An ambitious proposal to ask Chicago voters to approve a tax increase on the sale of high-end real estate to fight homelessness has hit a snag before it even gets started.
The snag is Ald. Edward M. Burke.
The veteran 14th Ward alderman, City Council Finance chairman and real estate tax lawyer has not publicly taken a position on the proposal, which will be formally introduced at Wednesday’s City Council meeting.
But without Burke’s cooperation, the proposal could be headed for a quick burial.
The Chicago Coalition for the Homeless and other groups operating as the Bring Chicago Home campaign revealed plans last week to seek a 160 percent increase in the real estate transfer tax on properties valued at more than $1 million to pay for housing programs.
Under state law, any increase in the transfer tax must be approved by referendum.
The problem arises from the tight procedural timeline involved in putting such a question before Chicago voters for the Feb. 26 city election.
To hold a referendum in February, supporters of the measure first need the City Council to vote by Dec. 9 to put it on the ballot.
And before the City Council can vote on the proposal, a public hearing must be held.
Before a public hearing can be held, the city must give 10 days public notice.

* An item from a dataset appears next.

17.67], [-2.48, -7.45, 17.67], [-2.49, -7.44, 21.2], [-4.96, -9.93, 21.17], [-5.04, -9.91, 24.71], [-2.52, -7.45, 24.76], [-2.48, -2.48, 7.24], [-4.96, -4.96, 7.16], [-4.96, -4.96, 10.64], [-2.48, -2.48, 10.66], [-2.48, -2.48, 14.16], [-4.96, -4.96, 14.16], [-4.96, -4.96, 17.67], [-2.48, -2.48, 17.67], [-2.49, -2.49, 21.07], [-4.99, -4.97, 21.19], [-4.96, -4.93, 24.74], [-2.5, -2.56, 24.39], [-7.44, -12.41, 7.24], [-9.92, -14.89, 7.16], [-9.92, -14.89, 10.64], [-7.44, -12.4, 10.66], [-7.45, -12.41, 14.16], [-9.93, -14.89, 14.16], [-4.96, 0.0, 17.67], [-7.45, -12.41, 17.67], [-7.46, -12.41, 21.07], [-4.98, -0.0, 21.21], [-4.78, -0.01, 24.78], [-7.46, -12.36, 24.39], [-12.4, -12.41, 7.24], [-14.89, -14.89, 7.16], [-14.89, -14.89, 10.64], [-12.41, -12.4, 10.66], [-12.41, -12.41, 14.16], [-4.96, -14.89, 14.16], [0.0, 0.0, 17.67], [-12.41, -12.41, 17.67], [-12.42, -12.43, 21.27], [-9.93, -0.0, 21.17], [-0.18, -0.01, 24.71], [-12.45, -12.51, 24.94], [-0.76, -0.05, 37.66], [-8.21, -4.5, 37.37], [-10.67, -3.03, 37.38], [-8.2, -1.56, 37.37], [-7.38, -0.05, 35.02], [-9.88, -1.51, 35.05], [-7.36, -3.03, 35.05], [-4.92, -13.49, 35.05], [-9.04, -3.03, 32.6], [-6.56, -13.46, 32.6], [-9.04, -0.05, 32.6], [-1.6, -1.54, 32.6], [-0.77, -0.06, 30.18], [-8.19, -4.51, 30.14], [-10.72, -3.03, 30.18], [-8.2, -1.55, 30.13], [-7.43, -0.05, 27.63], [-9.86, -1.58, 27.79], [-2.45, -0.05, 27.76], [-4.9, -13.43, 27.79], [-5.72, -3.02, 37.66], [-3.24, -7.48, 37.37], [-5.7, -6.01, 37.38], [-3.24, -4.54, 37.37], [-2.42, -3.03, 35.02], [-4.92, -4.48, 35.05], [-2.4, -6.01, 35.05], [-4.92, -1.57, 35.05], [-4.08, -6.01, 32.6], [-6.56, -1.54, 32.6], [-4.08, -3.03, 32.6], [-6.56, -4.52, 32.6], [-5.74, -3.03, 30.18], [-3.26, -7.5, 30.15], [-5.75, -6.02, 30.18], [-3.23, -4.52, 30.13], [-2.42, -2.99, 27.57], [-4.9, -4.58, 27.84], [-7.45, -3.08, 27.63], [-4.92, -1.51, 27.81], [-5.72, -8.98, 37.66], [-13.17, -13.43, 37.37], [-5.7, -11.96, 37.38], [-13.17, -10.49, 37.37], [-12.35, -8.99, 35.02], [-4.92, -10.44, 35.05], [-12.32, -11.97, 35.05], [-4.92, -7.53, 35.05], [-4.08, -11.97, 32.6], [-6.56, -7.5, 32.6], [-4.08, -8.99, 32.6], [-6.56, -10.48, 32.6], [-5.75, -8.99, 30.17], [-13.16, -13.46, 30.14], [-5.76, -11.98, 30.18], [-13.16, -10.49, 30.15], [-12.37, -8.96, 27.7], [-4.91, -10.53, 27.83], [-7.41, -9.03, 27.64], [-4.89, -7.47, 27.77], [-10.68, -6.0, 37.66], [-8.21, -10.46, 37.37], [-10.67, -8.99, 37.38], [-8.2, -7.51, 37.37], [-7.38, -6.01, 35.02], [-9.88, -7.46, 35.05], [-7.36, -8.99, 35.05], [-9.89, -4.55, 35.05], [-9.04, -8.99, 32.6], [-1.59, -4.52, 32.6], [-9.04, -6.01, 32.6], [-11.52, -7.5, 32.6], [-10.71, -6.01, 30.16], [-8.2, -10.49, 30.15], [-10.72, -8.98, 30.18], [-8.22, -7.5, 30.15], [-7.4, -6.05, 27.68], [-9.85, -7.54, 27.78], [-2.45, -5.98, 27.6], [-9.88, -4.47, 27.83], [-10.68, -11.96, 37.66], [-3.24, -1.52, 37.37], [-5.7, -0.05, 37.38], [-8.2, -13.47, 37.37], [-7.38, -11.97, 35.02], [-9.88, -13.42, 35.05], [-2.4, -0.05, 35.05], [-9.89, -10.51, 35.05], [-4.08, -0.05, 32.6], [-11.52, -10.48, 32.6], [-9.04, -11.97, 32.6], [-11.52, -13.46, 32.6], [-10.7, -11.97, 30.19], [-3.25, -1.56, 30.16], [-5.75, -0.06, 30.16], [-8.22, -13.44, 30.16], [-7.38, -12.0, 27.57], [-9.88, -13.5, 27.81], [-12.42, -11.93, 27.65], [-9.86, -10.43, 27.85]], "largest_force_eV_per_A": 0.053}, "run_times": ["structure search with the learned potential PET-MAD and D3 (172 atoms): 169 s on 16 vCPUs (Intel Xeon).", "r²SCAN+rVV10 potentials and edges of a bulk crystal in our DFT code (2 atoms): 9 s on 16 vCPUs (AMD EPYC).", "HSE06 band edges of a bulk crystal in our DFT code (2 atoms): 9 s on 16 vCPUs (AMD EPYC).", "r²SCAN+rVV10 relaxation of a slab in our DFT code, 3 runs (72 to 172 atoms): 35 to 1,116 s each on 16 vCPUs (AMD EPYC, Intel Xeon).", "r²SCAN+rVV10 single point of a slab in our DFT code, 3 runs (72 to 172 atoms): 66 to 851 s each on 16 vCPUs (AMD EPYC, Intel Xeon)."]}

difference that is only the sample's scatter."], "members": [{"member": "In:Ga:Zn = 5:1:6, cooled at 10 K/ps", "note": "Over 6 values, with a standard error of about 1.8. In 1, the form is shallow in r²SCAN, and may ionise in a larger cell. In 1, the form leaves a lasting rearrangement of the film.", "r²SCAN": 14.5, "LAK": 15.3, "HSE06": 15.3}, {"member": "In:Ga:Zn = 1:1:2, cooled at 30 K/ps", "note": "Over 13 values, with a standard error of about 1.8. In 2, the form leaves a lasting rearrangement of the film.", "r²SCAN": 16.3, "LAK": 17.1, "HSE06": 17.1}, {"member": "In:Ga:Zn = 0:1:1, cooled at 10 K/ps", "note": "Over 10 values, with a standard error of about 2.4.", "r²SCAN": 21.7, "LAK": 22.5, "HSE06": 22.7}], "agreement": {"margin": 3.3, "all methods": {"on_each_member's_sign": {"agree": 3, "disagree": 0}, "on_each_pair's_order": {"agree": 2, "disagree": 0, "too_close_to_tell": 1}}, "LAK against r²SCAN": {"on_each_member's_sign": {"agree": 3, "disagree": 0}, "on_each_pair's_order": {"agree": 2, "disagree": 0, "too_close_to_tell": 1}, "mean_difference": 0.8, "mean_absolute_difference_as_percent_of_the_mean_size": 4.6, "mean_absolute_difference_in_changes_between_members_as_percent_of_their_mean_size": 0.0}, "HSE06 against r²SCAN": {"on_each_member's_sign": {"agree": 3, "disagree": 0}, "on_each_pair's_order": {"agree": 2, "disagree": 0, "too_close_to_tell": 1}, "mean_difference": 0.867, "mean_absolute_difference_as_percent_of_the_mean_size": 5.0, "mean_absolute_difference_in_changes_between_members_as_percent_of_their_mean_size": 2.8}}}]}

When you back that out on a calendar, supporters say that means they must hold the public hearing as part of an already scheduled Finance Committee meeting on Nov. 13, which would require publishing a legal notice in the newspaper by this Saturday, Nov. 3.
That would allow the measure to be approved by the full City Council Nov. 14, the last scheduled Council meeting before the deadline for submitting referendums.
“Time is of the essence,” said Ald. Proco Joe Moreno (1st), one of the sponsors.
And that’s where Burke comes in.
To date, Burke has given no indication he intends to put the homeless tax referendum on his committee agenda for that date.
“After countless phone calls, emails, and requests to meet with him and his staff over the last three weeks, and given the fact that we are now two days from a deadline that he must act on to keep this moving, I can only conclude that he has decided to put the brakes on our effort,” said Julie Dworkin, policy director for the Chicago Coalition for the Homeless.
Seems like a logical conclusion.
To circumvent the problem, the city Law Department went ahead Tuesday and authorized publication of a legal notice scheduling a public hearing for Nov. 13 without specifying which committee will host the hearing.
Moreno said proponents may try to send the measure to the Housing Committee, where the chairman, Ald. Joe Moore (49th), is a supporter, to avoid the Finance Committee.
But that still won’t solve the problem if Burke objects and throws the proposal into procedural limbo.
Burke did not respond to requests Tuesday for an interview.
The alderman is expected to face a serious re-election challenge next year from a progressive Hispanic candidate in a ward now dominated by Hispanic voters. Supporters of the homeless tax proposal say their polling indicates the idea is especially popular in the Latino community.
It’s not known if Burke is blocking the proposal entirely on his own or if he’s partly doing the bidding of other aldermen who might not want to vote on a tax hike proposal before the election. History suggests that if Burke wanted the item on his agenda, it would be there.
This is just one of the many small ways in which Burke uses his role as Finance chairman to exert influence.
Some 32 aldermen have agreed to sponsor the homeless tax proposal, including three who also have suggested using a transfer tax increase to pay for replacing lead water pipes. It probably can’t pay for both.
Bring Chicago Home had originally intended to seek a referendum in 2020, but moved up its plans when Mayor Rahm Emanuel announced he would not run for re-election. Emanuel also has taken no position on the homeless tax proposal.